Stephanie then changed into a gorgeous little blue dress we had gone out and bought together that morning, and we took some photographs that felt quite different to those in the lilac dress. Partly, I’m sure, this had to do with the different dresses: the soft, gentle lilac with the delicate stitching was replaced by a strong dark blue garment that encouraged a bolder interaction. Again, here are some more close-up images – I think she looks as if she has a fantastic and possibly salacious secret that she is keeping to herself in these images.

After buying the cute blue dress, Stephanie dragged me along to another shop and bought a wonderful matching fascinator, which I admit I viewed with considerable scepticism at first. In the meantime, the complete pointlessness of a fascinator is – excuse the pun! – fascinating to me: it serves no practical purpose, other than to offer suggestion. In some ways it can be a profoundly erotic piece of clothing – just as lingerie can be – that allows the wearer to be fully dressed but still exude sensual and sexual energy: after all, there is something between the wearer and the observer, and whilst it offers little by way of cover, that little is perfectly sufficient in order to create a certain tension.

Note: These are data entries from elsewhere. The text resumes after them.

DFT results

## Tl3Cr(O2)4 [I-42m]
r2SCAN+U results
calculated density: 7.04 g/cc
decomposition energy (negative if stable): 333 meV atom⁻¹

## LuSF [R-3m]
DFT-r2SCAN results
calculated density: 6.82 g/cc
decomposition energy (negative if stable): 15 meV atom⁻¹
atomization energy per atom: 5.95 eV per atom
observed: LuSF (hexagonal β, P63/mmc): density = 6.73 g/cm³ (X-ray density)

The Chambers dictionary indicates the root as perhaps being Latin/Greek (fascinare possibly being related to baskainein, to bewitch) and describes ‘fascination’ as inter alia‘power to harm, control, allure, or render helpless by looks or spells’, and it offers a (now obsolete) definition of ‘fascinate’ as: ‘to bewitch, enchant or cast the evil eye upon’. I’m not convinced I’ve managed to quite capture this here, but I offer three images of Stephanie in her fascinator (as an aside, of course, the trick for the photographer is to make sure that the focus stays on the eyes and not the netting in front of the eyes – manual focus required):

And one last image… all of the above photographs were taken with a digital camera (Nikon D40), but I also used a film camera (Nikon F65) with black and white film.  However, after taking just a few photographs the shutter appeared to jam (the same problem that had originally prompted my digital camera purchase), and so I only ended up with half-a-dozen or so film photographs before going back to the digital camera.  Nonetheless, the images that I had managed to take were not at all bad. I therefore scanned the negatives, and processed them in Photoshop.

With this one, I wanted to try and make it look a little like a photograph from sometime in the 1920s or 30s.  I’m aware the lilac dress doesn’t really fit that time because of the contemporary cut. By this I don’t mean the low cut of the dress: revealing so much naked skin would have been perfectly acceptable from the later 1920s on, as we can see when looking at images of film stars such as Clara Bow and Louise Brooks (as it happens, Stephanie has a similar bust size to Brooks, so that is clearly not an issue here). Rather, it is that Stephanie’s dress doesn’t try to contain her breasts: many 1920s dresses reveal a lot of skin but do much more to hide the breasts.  There was considerably less emphasis on ‘showing off’ curves: cleavage was at most hinted at rather than offered as readily to the viewer as today (the masculinisation of the female silhouette from the early 1920s on is the key concept here – various scholars have written on this). So my post-processing has in part sought to just gently point to the curve of her breasts and nothing more.

Despite these caveats, I really like the image and the processing: Stephanie looks so incredibly beautiful – a relaxed, happy woman, completely at ease with herself and the world around her, and simply a pleasure to be with.